The autumnal equinox, when day and night are almost equal, has come and gone, the nights are getting longer, temperatures cooling and we begin to look forward to winter fires and long evenings. Predictions begin to come in as to where in the UK will actually receive snow this year.
The Harvest Moon came upon us this week, the first time it has appeared in October in eight years. It lit the sky, making evening walks without torchlight perfectly possible no matter where you were.
Living and working on the coast our community always has one eye on the tide, and last night was predicted to be higher than the norm, presumably in the light of the Harvest Moon. The sheep were out on the marsh, and with the sea wall breached in one place this was a test of natural flood alleviation. I went to the wall about an hour before the high was predicted. It was already much higher than usual, lapping against the wall, covering large expanses of salt marsh and almost covering the little jetty that juts out in the direction of the Wade. We walked to the breach site, the ground damp under our feet, keeping an eye out to deeper patches. The rams were settled down for the night, oblivious as to the potential threat from the incoming tide.

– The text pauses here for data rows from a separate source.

# Machine-learning estimates for real and hypothetical materials (not first-principles results)

| Compound | Symmetry | Method | Predicted band gap [eV] |
|---|---|---|---|
| Mn3S2F2 | P2_1/c | ML-HSE | 3.06 |
| CuRbI6 | P-1 | ML-HSE | 1.31 |
| Au8Pd9Cu3Ba4 | C2 | ML-HSE | 0.00 |
| Na9SiAs2S9 | P2_1/c | ML-HSE | 2.36 |
| Sn2HgAg4Te7 | Cc | ML-GW (G₀W₀@r2SCAN) | 0.51 |
| bismuth titanate | P4/nmm | ML-GW (G₀W₀@r2SCAN) | 3.14 |
| Ta2Y2SrO3N4 | Cmc2_1 | ML-HSE | 2.41 |
| VFrOF3 | Pnma | ML-HSE | 4.34 |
Properties predicted by machine learning for materials that may not exist.

Formula & Space group & Case & Theory & Remark & Result \\
\hline
HoBiO$_{4}$ & #13 & Al atom occupying an O lattice site & ML-HSE06 & further charges may be stable; 4f levels left out & (0/+) defect level above the top of the valence band 2.05 eV \\
C$_{8}$H$_{13}$Br$_{2}$NO$_{4}$ & #4 & - & ML-r2SCAN+rVV10 & - & shear elastic modulus 6.3 GPa \\
F$\bar{4}$3m GaAs(110)/R$\bar{3}$c LaAlO$_{3}$(01$\bar{1}$2) & - & - & ML-r2SCAN+rVV10 with HSE06 band edges & - & valence-band edge of the film above that of the substrate 2.68 eV \\
BaSr15Mg2S18 & Amm2 & - & ML-r2SCAN and r2SCAN+rVV10 & - & ε$_{s}$ 10.8 \\
Hf$_{2}$TiO$_{6}$ & #110 & - & ML-r2SCAN & without LO-TO splitting & highest Γ-point phonon frequency 804 1/cm \\
PbGeO$_{4}$ (010) surface & #65 & - & ML-r2SCAN & - & ionisation energy 7.70 eV \\
amorphous Ge$_{22}$Se$_{49}$S$_{29}$ & - & - & ML-r2SCAN & a learned potential made the glass & static relative permittivity ε$_{r}$ 6.64 \\
Cr$_{4}$Sn$_{3}$ & #139 & - & ML-PBEsol & - & ρ(300 K) 79 uOhm cm \\
CaCuAgSnS$_{4}$ & #9 & - & ML-r2SCAN & - & m$_{h}$* 1.31 mₑ \\
monolayer TiS3 on AuIn2(111) & - & - & ML-r2SCAN+rVV10 with HSE06 band edges & this method failed a lab check & Schottky barrier to the conduction band 0.17 eV \\
Ba$_{3}$MnCo$_{3}$Ge$_{3}$S$_{17}$ & #202 & - & ML-r2SCAN+rVV10 & - & effective mass of electrons 2.9 mₑ \\
amorphous La59Ta23Ti18 oxide & - & - & ML-r2SCAN+rVV10 & a learned potential made the glass & Young modulus 88 GPa \\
Approximate values from a learned model for real and hypothetical materials (not first-principles results):

ML-r2SCAN meta-GGA run on orthorhombic YAgAs2 (space group Pnma) finished: r2SCAN plasma frequency = 2.25 eV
C18H14ClNO4 (P-1) by ML-r2SCAN+rVV10 → conduction-band effective mass 9.2 m_e
Li14Mn2S9 (P-3) by ML-DFT-r2SCAN → conduction-band effective mass 1.67 m_e
Sr17Ta10Se42 (C2) by ML-r2SCAN+rVV10 → conduction-band effective mass 2.41 m_e
CsNaWF6 (P-31c) by ML-r2SCAN+U+rVV10 → conduction-band effective mass 34 m_e
Si10I8O2 (P2_1) by ML-r2SCAN+rVV10 → conduction-band effective mass 0.69 m_e
Gd2BeSiO6 (R-3) by ML-DFT-r2SCAN → conduction-band effective mass 10.1 m_e
LaAl2NiBi2O10 (Pna2_1) by ML-r2SCAN+U → conduction-band effective mass 1.38 m_e
HoSeCl (R-3m) by ML-r2SCAN+rVV10 → conduction-band effective mass 0.79 m_e
Zn3Ni2Mn4O12 (C2/c) by ML-r2SCAN+U → conduction-band effective mass 1.17 m_e
rubidium magnesium phosphate (Cmcm) by ML-DFT-r2SCAN → conduction-band effective mass 0.46 m_e
Ca2GdRuO6 (Pc) by ML-DFT-r2SCAN → conduction-band effective mass 5.2 m_e
Hg2CdTe2S (Cmc2_1) by ML-r2SCAN+rVV10 → conduction-band effective mass 0.053 m_e
Ba2LuWO6 (I4/mmm) by ML-r2SCAN+U → conduction-band effective mass 0.87 m_e
K3PaSn2S6 (C2/m) by ML-r2SCAN+rVV10 → conduction-band effective mass 21.5 m_e
H27C21BrO5 (P-1) by ML-DFT-r2SCAN → conduction-band effective mass 14.1 m_e
BaCeAs2 (R-3m) by ML-r2SCAN+rVV10 → conduction-band effective mass 22.0 m_e
InSnSe3 (P-31m) by ML-DFT-r2SCAN → conduction-band effective mass 0.152 m_e
FrSrAlBr6 (P-31c) by ML-r2SCAN+rVV10 → conduction-band effective mass 0.45 m_e
Hf4NiH20C18O6 (Fdd2) by ML-r2SCAN+rVV10 → conduction-band effective mass 5.4 m_e
Y2As4O9 (P-1) by ML-DFT-r2SCAN → conduction-band effective mass 1.92 m_e
Hf4VGa3F12 (P-3m1) by ML-r2SCAN+U → conduction-band effective mass 0.92 m_e
TlAlHf2O7 (Cmcm) by ML-HSE06 with spin-orbit coupling where it matters, over all directions → conduction-band effective mass 0.45 m_e
YBiOS2 (P4/nmm) by ML-r2SCAN+rVV10 → conduction-band effective mass 0.192 m_e
C22H26Cd2N8O18 (P-1) by ML-r2SCAN+rVV10 → conduction-band effective mass 11.8 m_e
Fr3IrH6 (P-43m) by ML-DFT-r2SCAN → conduction-band effective mass 0.55 m_e
ZnInGa2As3Te (Pc) by ML-r2SCAN+rVV10 → conduction-band effective mass 0.065 m_e
rubidium germanium bromide (R3m) by ML-r2SCAN+rVV10 → conduction-band effective mass 0.29 m_e
Zr2FePdAs2 (I-42d) by ML-DFT-r2SCAN → conduction-band effective mass 1.29 m_e
C30H30N8O6 (P-1) by ML-r2SCAN+rVV10 → conduction-band effective mass 8.6 m_e
BeSiP2 (I-42d) by ML-r2SCAN, over all directions → conduction-band effective mass 0.35 m_e
Cs2AgAs (Cmcm) by ML-r2SCAN+rVV10 → conduction-band effective mass 0.39 m_e
Mg5Te2S3 (Pnma) by ML-r2SCAN+rVV10 → conduction-band effective mass 0.35 m_e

In the end no problems were experienced. The tide settled and thanks to the relative lack of wind and timing of surge all was fine. Another reminder however that when you live on low lying areas of the coast you should always be aware of your great watery neighbour which will rise and fall and occasionally move further inland than the norm. There is no technology that can get us around this experience. It’s a constant of coastal experience and we ignore it at our peril.